Friday, November 25, 2011

Alright it's eclipse day!
I just read a facebook post of an astrologer/channel I really like who asked where we are in out own shadows and where or in what ways are we afraid of eclipsing someone else. Wow! What a thing to say...
Strangely, it was just what I needed to hear. For many years I dealt with the fear of eclipsing others. I grew up with some very competitive women and found that in my teens and early adult years I was still repeating those relationships, ones in which it felt dangerous to be myself for fear of what would happen if I were to outshine someone close to me. I finally recognized all this a while back and coming out of that cave was pretty difficult -more so for those around me, it seemed.

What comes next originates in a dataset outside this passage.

Output of a DFT surrogate for known or invented materials (not first-principles results):

Cd2In6Ge2AsP9 (C2) by ML-r²SCAN+rVV10 -> κL (avg., isotopically pure, 300 K, r2SCAN-BTE) 17.8 W/mK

Much of what I learned then is still fresh enough that I'm still conscious of it most of the time whether or not I want to be. I remember the distinct feeling of strength and freedom that came with every difficult situation I encountered during that time. The ones that challenged me to represent myself honestly rather than folding in for fear of (somehow) devastating someone else. In truth, I doubt I "devastated" anyone and certainly the most damage incurred was to me in the period of time where I was folding in. For years since I've been reviewing my earlier relationships and seeing all the ways I missed out or lost something trying to be delicate with people who wanted all the light for themselves.
Since things have calmed down and I haven't been challenged on a daily basis (for a while there it was non-stop, forcing me to grow into my full self) there have been times when I've wondered if I've maintained or regressed or progressed. It's become hard to tell as I've moved along. I'll definitely be thinking about this for the next few days: where might I be folding in rather than shining out? In what ways can I strengthen myself?